The Utah Jazz beat the Milwaukee Bucks on Friday night, leaving the Wizards half-a-game ahead of the Bucks, in eighth. The Lakers remained in seventh place in the Western Conference, a game behind the Jazz. Both teams have 10 games remaining, and the Lakers are the team that is surging. They have won three in a row and are 31-11 since Christmas Day.

"I would have loved to have won," Jordan said on his way out of town. "But we ran into a guy who was very, very hot. We never could answer to that barrage of scoring that he gave us. I think we played competitive. But by far they're a better basketball team than we are.

"For me, personally, it's always fun to play here. The fans are very, very respectful. I'm appreciative of that."

All of which served as the backdrop to Jordan, and Jordan and Bryant, and Jordan and Jackson, and whatever else anyone wished to see, one last time, presumably. If something symbolic was passed, as has been re-examined every time Jordan's path crosses Bryant's, it was hazy.

Bryant deflected direct comparisons. Shaquille O'Neal did not.

Asked if it were a coincidence that Bryant's offense came on a night when Jordan was on the same floor, if almost never defending him, O'Neal said, "Kobe's not really the type to back down. But, in every good karate flick, in order for the student to become the man, he has to kill the teacher."

Asked if Jordan were dead, O'Neal said, "It's not for me to say."

While Bryant insisted he was moved by a request by Jackson to press his offense against the Wizards and not Jordan's presence, he did admit to a competitive rush when Jordan made his first four shots.

"A little bit," Bryant said. "Normally, I would try to control that, but this morning Phil gave me the green light to attack offensively.

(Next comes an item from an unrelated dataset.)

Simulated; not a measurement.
{"formula": "Rb2SeCl6", "space_group": "Fm-3m", "property": "electronic permittivity and Born charges", "method": {"name": "HSE06 perturbation theory, with the ions held, on the structure from r²SCAN+rVV10", "program": "dft", "known_error": "In our tests of HSE06 on 19 crystals without moments, the electronic permittivity was typically 2% from the measured one, and at worst 35% too low."}, "notes": ["The indices and the reflectance, at normal incidence, hold well below the gap and above the vibrations, and the polarisability is by Clausius and Mossotti's relation.", "Tensors have x along a and y in the plane of a and b, and a Born tensor is that of the atom at its site's listed position, with a row for each direction of the field.", "The structure's stability wasn't tested in HSE06.", "The remaining notes are on the crystal's structure and ground state.", "The gap of a halide in r²SCAN+rVV10 is typically 25 to 35% too narrow, by our tests."], "values": {"electronic_permittivity": 3.46, "refractive_index": 1.86, "principal_refractive_indices": [1.86, 1.86, 1.86], "birefringence": 0.0, "reflectance_below_the_gap": 0.09, "electronic_polarisability_Å3_per_formula_unit": 26.3, "electronic_permittivity_tensor": [[3.46, 0, 0], [0, 3.46, 0], [0, 0, 3.46]], "born_charges_e": [{"site": "Rb", "mean": 1.26}, {"site": "Se", "mean": 4.34}, {"site": "Cl", "mean": -1.14, "tensor": [[-2.45, 0, 0], [0, -0.49, 0], [0, 0, -0.49]]}]}, "structure": {"cell": {"a": 9.92}, "sites": [["Rb", "8c", 0.25, 0.25, 0.25], ["Se", "4a", 0, 0, 0], ["Cl", "24e", 0.2432, 0, 0]], "relaxed_in": "r²SCAN+rVV10", "starting_structure": "a measured one from the Crystallography Open Database"}, "ground_state": {"method": "r²SCAN+rVV10", "program": "dft", "energy_above_hull_meV_per_atom": 0, "magnetic_order": "none"}, "run_times": {"this_property": ["HSE06 single point (9 atoms, 16 k-points): 8 s on 16 vCPUs (AMD EPYC).", "HSE06 DFPT permittivity and Born charges with their ground state (9 atoms, 16 k-points, 32-point k-mesh for the field's response in a reduced basis, 600-point k-mesh for the sum of the electric susceptibility, 2×2×2 k-mesh for the exact exchange in that response): 7.6 min on 16 vCPUs (AMD EPYC).", "Together these used 2.1 vCPU-hours."]}}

I was geared toward that."

With 2:34 remaining, with the Laker lead 15, with O'Neal at the free-throw line on his way to an almost-invisible 26 points, Jordan put a towel over his shoulders and received a standing ovation.

With 30 seconds left in the third quarter, Jordan took a charge near the right sideline from Bryant, and Bryant argued the call while straddling the fallen Jordan. When it became evident he would lose the debate, Bryant pretended to pummel Jordan with punches and pulled him from the floor as both laughed.

No wonder Bryant's mood was good. He scored 19 points in the first quarter, 23 in the second. He scored 23 consecutive points for the Lakers, the first two on a fastbreak layup with 2:42 left in the first quarter, the last three on a 26-footer three minutes into the second.

He scored 10 consecutive points, the first two on free throws with 5:44 into the second quarter, the last two on a 19-foot pull-up jumper 1:31 later.